"Cold Atom Sensing: Gravity, Tomography, and Gyroscopes"
Presented by Steve Libby, LLNL
Tuesday, January 23, 2018, 3:30 pm — Large Seminar Room, Bldg. 510
The ability to use lasers to cool atoms to micro-kelvin temperatures and to subsequently control their quantum mechanical behavior1 has led to the development of exquisitely precise 'quantum' sensors.2 Applications of these sensors include the measurement of local gravitational anomalies to unprecedented accuracy and very accurate, highly stable gyroscopes.

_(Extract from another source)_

Machine-learning estimates (not first-principles results):

## Y3Si5 on β-Ga2O3(001)
ML-r²SCAN with HSE06 band edges results
remark: this method failed a lab check
E_c − E_F at the interface: -0.10 eV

Our LLNL - AOSense, Inc. collaboration is pursuing diverse applications of these sensors that directly exploit their extraordinary scale factor stability, low noise and bias drift characteristics. These applications include shielded threat detection in passing vehicles, emergency response, and treaty verification, all of which require rapid, passive methods to determine hidden mass configurations precisely and/or verify the masses present in containers. Such dense, localized objects can in principle be discovered and accurately measured by their effect on the local gravitational field.3 Furthermore, near field measurements of these gravitational perturbations from multiple vantage points allow for a kind of gravitational 'tomography,' leading to the real-time determination of the hidden mass distribution.

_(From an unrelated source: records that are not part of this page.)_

Approximate values from a learned model for possibly hypothetical materials

ML-r²SCAN+rVV10 run on bilayer NbIrS4 (remark: this method failed a lab check) finished: work of separation W_sep = 0.346 J/m²
ML-r²SCAN+rVV10 run on double-layer SnF4 (remark: this method failed a lab check) finished: work of separation W_sep = 0.472 J/m²
ML-r²SCAN+rVV10 run on double-layer V3Te4 (remark: this method failed a lab check) finished: work of separation W_sep = 0.350 J/m²
ML-r²SCAN+rVV10 run on double-layer Pd2SbSe2 (remark: this method failed a lab check) finished: work of separation W_sep = 0.573 J/m²
ML-r²SCAN+rVV10 run on double-layer NiTe (remark: this method failed a lab check) finished: work of separation W_sep = 0.607 J/m²
ML-r²SCAN+rVV10 run on bilayer GaTeI (remark: this method failed a lab check) finished: work of separation W_sep = 0.206 J/m²
ML-r²SCAN+rVV10 run on bilayer GeBi2Se4 (remark: this method failed a lab check) finished: work of separation W_sep = 0.302 J/m²
ML-r²SCAN+rVV10 run on double-layer SnBi2S4 (remark: this method failed a lab check) finished: work of separation W_sep = 0.280 J/m²
ML-r²SCAN+rVV10 run on double-layer Ta3SI7 (remark: this method failed a lab check) finished: work of separation W_sep = 0.262 J/m²
ML-r²SCAN+rVV10 run on double-layer Ta2Pd3Te5 (remark: this method failed a lab check) finished: work of separation W_sep = 0.355 J/m²
ML-r²SCAN+rVV10 run on double-layer PbO (remark: this method failed a lab check) finished: work of separation W_sep = 0.352 J/m²
ML-r²SCAN+rVV10 run on double-layer CrTaS4 (remark: this method failed a lab check) finished: work of separation W_sep = 0.322 J/m²
ML-r²SCAN+rVV10 run on double-layer SiO2 (remark: this method failed a lab check) finished: work of separation W_sep = 0.246 J/m²
ML-r²SCAN+rVV10 run on double-layer Ta4Co2PdSe12 (remark: this method failed a lab check) finished: work of separation W_sep = 0.340 J/m²
ML-r²SCAN+rVV10 run on double-layer MnSe (remark: this method failed a lab check) finished: work of separation W_sep = 0.350 J/m²
ML-r²SCAN+rVV10 run on double-layer LuCl3 (remark: this method failed a lab check) finished: work of separation W_sep = 0.169 J/m²
ML-r²SCAN+rVV10 run on double-layer PbF4 (remark: this method failed a lab check) finished: work of separation W_sep = 0.437 J/m²
ML-r²SCAN+rVV10 run on double-layer Rb2Pt(OH)6 (remark: this method failed a lab check) finished: work of separation W_sep = 0.544 J/m²
ML-r²SCAN+rVV10 run on double-layer PtAsSe (remark: this method failed a lab check) finished: work of separation W_sep = 0.465 J/m²
ML-r²SCAN+rVV10 run on double-layer TaCo2Te2 (remark: this method failed a lab check) finished: work of separation W_sep = 0.378 J/m²
ML-r²SCAN+rVV10 run on double-layer ZrNI (remark: this method failed a lab check) finished: work of separation W_sep = 0.261 J/m²
ML-r²SCAN+rVV10 run on double-layer Ta2AgS4 (remark: this method failed a lab check) finished: work of separation W_sep = 0.404 J/m²
ML-r²SCAN+rVV10 run on 1T-Nb2CS2 homobilayer (remark: this method failed a lab check) finished: work of separation W_sep = 0.393 J/m²
ML-r²SCAN+rVV10 run on bilayer Bi3Se4 (remark: this method failed a lab check) finished: work of separation W_sep = 0.315 J/m²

Additionally, we are interested in the potential of atom interferometer Sagnac gyroscopes to do accurate 'dead reckoning' navigation without the aid of GPS.4
After reviewing the physics of atom interferometry in atomic fountain-Mach-Zehnder and Sagnac configurations, I will describe the development of a 'gravity tomography' signal analysis system for vehicle portals, including the optimal synthesis of the gravitational sensor signals with complementary radiation detection.